Way back yonder in second grade, like every other girl, I simply had to get a Cabbage Patch Kid for Christmas or my life would be over then and there. Why? Because all the other girls did, of course, and I was already enough of an oddball for wanting a chemistry set and Voltron action figures and a CPK would help me blend in with the herd.

At the time I didn’t know about the Cabbage Patch Death Riot Bloodbath of Doom because my mother didn’t want me hearing about “all that bad stuff,” I only knew there “weren’t any” even though you couldn’t spit without hitting a commercial, magazine article, or person yammering on about those damn dolls. Nor was I getting any Voltron stuff because that was “boy stuff.” So I wasn’t getting what I really wanted, I wasn’t getting something that would give me a smidgen of playground cred, and I was convinced that that Christmas was gonna suck (the strongest oath I knew at the time, guaranteed to send my mother into conniptions.)

Christmas morning (having endured the traditional Christmas Eve dinner at the grandparents’ house and my evil cousin, who got a CPK for her October birthday and never missed a chance to literally throw it in my face) I was reluctantly dragged downstairs by the sibs, who were very wink-wink nudge-nudge about something special. Once downstairs, a large box was thrust into my lap as my paparazzo sister lurked with camera ready. Rip, scrabble, unwrap. Cabbage Patch Kid! Yes! Eat it, Evil Cousin! Protective playground camouflage!

When I later challened my mother as to where it came from since she said there weren’t any, she smiled knowingly and said Santa Claus brought it.

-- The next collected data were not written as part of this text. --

Estimates, from a fitted model

Columns: ML-estimated highest zone-centre phonon frequency [THz]; ML-estimated volume per atom V₀ [Å³]; ML-estimated thermal expansion coefficient α [ppm/°C]
CoTl2O4 [P-3m1, no. 164] | 18.1 13.45 9
K2LiMnC6N6 | 63.5 17.12 21
SmAsS4 | 13.2 23.9 12
Sr7Sb10O18F8 | 21.4 17.07 16
As0.89P0.11 | 10.9 22.1 17
K2WH6 | 56.2 14.31 34
Li2N2O4 | 41.3 11.09 34
Ni2AsHO5 | 61.1 10.64 10
Y6Co4Si2Mo6O29 | 26.7 11.65 8
AsTeSF11 [P21/c] | 27.0 15.71 29
ZnFe2(CO3)4 | 47.8 10.63 10
LiCs3(MoO3)2 | 25.5 19.17 21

Two sidenotes to this part of the story: the playground camouflage thing didn’t happen, as most girls didn’t get a CPK that Christmas and those of us who did were instead made the targets of ridicule. As I got older I came to realize they were just hella jealous; at the time I cried a lot because a marching army of sneering 7-yo. girls is scarier than any mess of Storm Troopers that Darth Vader could summon up.

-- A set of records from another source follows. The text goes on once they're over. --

# Approximate values from a learned model for materials that may not exist (not simulated directly)

## Na2Hf4V3N9 (space group C2/m)
ML-DFT-r2SCAN results
stiffness coefficient c13: 85 GPa

## C4H12AgCsN2O8Mo4 (space group C2/c)
ML-r2SCAN + spin-orbit coupling results
CB spin splitting: 0.0 meV

## KTlBiF6 (space group P3)
ML-DFT-r2SCAN results
DOS effective mass m*_DOS (holes): 8.7 m0

## FeTaO4 (310) surface (space group I41md), from the bulk band edges
ML-r2SCAN+U results
CBM depth below vacuum: 5.16 eV

## Ba3FeSe4Cl (112) surface (space group I4/mcm)
ML-r2SCAN+rVV10 results
estimated energy gap at the surface: 1.38 eV

## Cu6InSi (space group Pmm2)
ML-r2SCAN+rVV10 results
average volume per atom: 12.7 Å3/atom

## YZn2Sb2 (space group Cmcm)
ML-DFT-r2SCAN results
real permittivity ε′ at 633 nm: 4.3

## La3Ir4Au4 (space group I-43m)
ML-DFT-r2SCAN results
volume-normalised absorption cross-section of a small spherical particle in water over 700–1350 nm: 3.81 μm²/μm³

## PdCu4Zn5 (space group P4/mmm)
ML-DFT-r2SCAN results
intensity reflection coefficient at 450 nm: 46.9 %

## Ba2Ta2TlBi3Br2O11 (space group C2)
ML-r2SCAN+rVV10 results
energy separation to the next conduction band: 0.58 eV

## Li5Mg2AlP4 (space group I-42m)
ML-DFT-r2SCAN results
stiffness coefficient c33: 98 GPa

## C10H11IrO2 (space group P21)
ML-r2SCAN+rVV10 results
estimated smallest valence-to-conduction band separation at the same k-point: 2.64 eV

## Au5Si2Sn2 (space group P-1)
ML-DFT-r2SCAN results
lowest plasmon energy ħω_pl: 12.1 eV

## Tm3ScNi2O8 (space group R3c)
ML-r2SCAN+U results
transverse elastic wave velocity v_t: 2.88 km/s

## Ge2AgGa2 (space group P4/mbm)
ML-DFT-r2SCAN results
average sound velocity: 1.97 km/s

## HgSiB2Se6 (space group P1)
ML-DFT-r2SCAN results
total integrated IR intensity: 3114 km/mol

## Cu2Fe3Ru(PTe4)6 (space group P1)
ML-r2SCAN+U results
average sound velocity: 1.69 km/s

## Fe14AlNb (space group Amm2)
ML-DFT-r2SCAN results
spin polarization at the Fermi level: -34 %

## Mg5Zn6Al (space group Immm)
ML-DFT-r2SCAN results
interband ε_2 at 5 eV: 1.24

## IrCuAl (space group Imma)
ML-DFT-r2SCAN results
formation enthalpy with spin-orbit coupling: -0.48 eV/atom

## Ca13In5As9Pd13 (space group Cm)
ML-DFT-r2SCAN results
interband ε_2 at 2 eV: 13.9

## Hf2TaCo (space group P4/mmm)
ML-DFT-r2SCAN results
mass density: 13.9 g/cm^3

## Rh2B (space group Immm)
ML-DFT-r2SCAN results
opaque-surface solar absorptance α_sol: 32.8 %

## C10H9ClN4S (space group P1)
ML-r2SCAN+rVV10 shifted to the HSE06 gap results
birefringence Δn at long wavelengths: 0.41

Also, my mother steadfastly refused to acknowledge the doll’s origins (Santa became “I forget” once I quit believing in him) until I was at least in high school, maybe later, when she finally admitted my uncle’s late father-in-law (who had been a big man in Luzerne County at the time) had gotten them for me and my uncle’s two daughters.

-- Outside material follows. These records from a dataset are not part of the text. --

Estimates, from a fitted model

# ML-estimated mean atomic volume [Å³/atom]; ML-estimated enthalpy of formation [eV/atom]; ML-estimated shear modulus μ [GPa]
BaLaMgNbO6 is 13.13 -3.36 83
CrFe3H9C3O3 is 9.20 -0.53 24.5
DyGeRu4 is 16.07 -0.29 67
Lu2Al6Si4Pt (R-3m) is 19.05 -0.56 52
K5LiCd2C8O9 is 14.95 -1.19 18.7
Mn3C4 is 8.77 0.13 111
In3W is 21.5 0.14 51
RbCa2H3As2O8F2 is 13.05 -2.19 25.4
PrBe3P3 is 15.75 -0.81 62
CaCu2C2 is 14.44 0.07 39.0
LiFeS2 (Pbca) is 19.30 -0.91 16.1
Al6H6SINO3 (Pna21) is 14.74 -1.38 22.1
NaCaAl2F9 is 12.16 -3.87 36.3
YSn is 27.0 -0.87 41.8
Y2ErAs2Pt4Au4 is 18.55 -0.82 39.2
Mg2CsTlO2 (Pnma) is 20.6 -1.73 24.9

Let us zoom ahead to the Kids for Cash CLusterfuck which I fear has made the Luzerne County court system forever synonymous with “gerbil turds.” Long story short: two very powerful, long time, arrogant sonsabitches judges were being paid lots of money to send juvenile offenders to kiddie prison for very minor offenses. The juvie hoosegows in question were owned in part by a chap named Robert Powell, who even now is taking the stand against disgraced gerbil turd… I mean former judge, Mark Ciavarella.

This morning, I get my Rice Krispies and start reading the paper. Of course the Ciavarella trial is all over the front page, including a little comic relief including a picture of a Cabbage Patch Kid. It seems our Mr. Powell was in the habit of giving Christmas gifts to the Ciavarellas from an early age. Including 15 Cabbage Patch Kids.

The conversation went kinda like this:

Me: Did you see this thing about Powell and the Cabbage Patches?

Mom: Guess you know how (uncle’s FIL) got them now. He (Powell) wasn’t just trying to kiss Ciavarella’s ass.

Me: Guess I do.

And we had a good laugh over it, though I can’t help feeling somewhat… dirty. Makes me want to go wash my hands, or possibly burn the doll (I still have it somewhere) at midnight and bury the ashes in an unmarked grave guarded by powerful amulets.

Footnote about my mother: former schoolteacher, widowed suddenly at age 42, she somehow managed to support 6 kids ranging in age from 19 to 6 (moi) on the wages she got working at a Hallmark shop before finding an office job a few years later. I have no idea how the hell she did it. She was deliberately close-mouthed about the CPK that Christmas because she wanted me to have a great surprise when I opened the box. Knowing her, she was probably also reluctant to accept the doll from (uncle’s FIL) if she thought it was part of political ass-kissing even if (uncle’s FIL) paid Powell for it.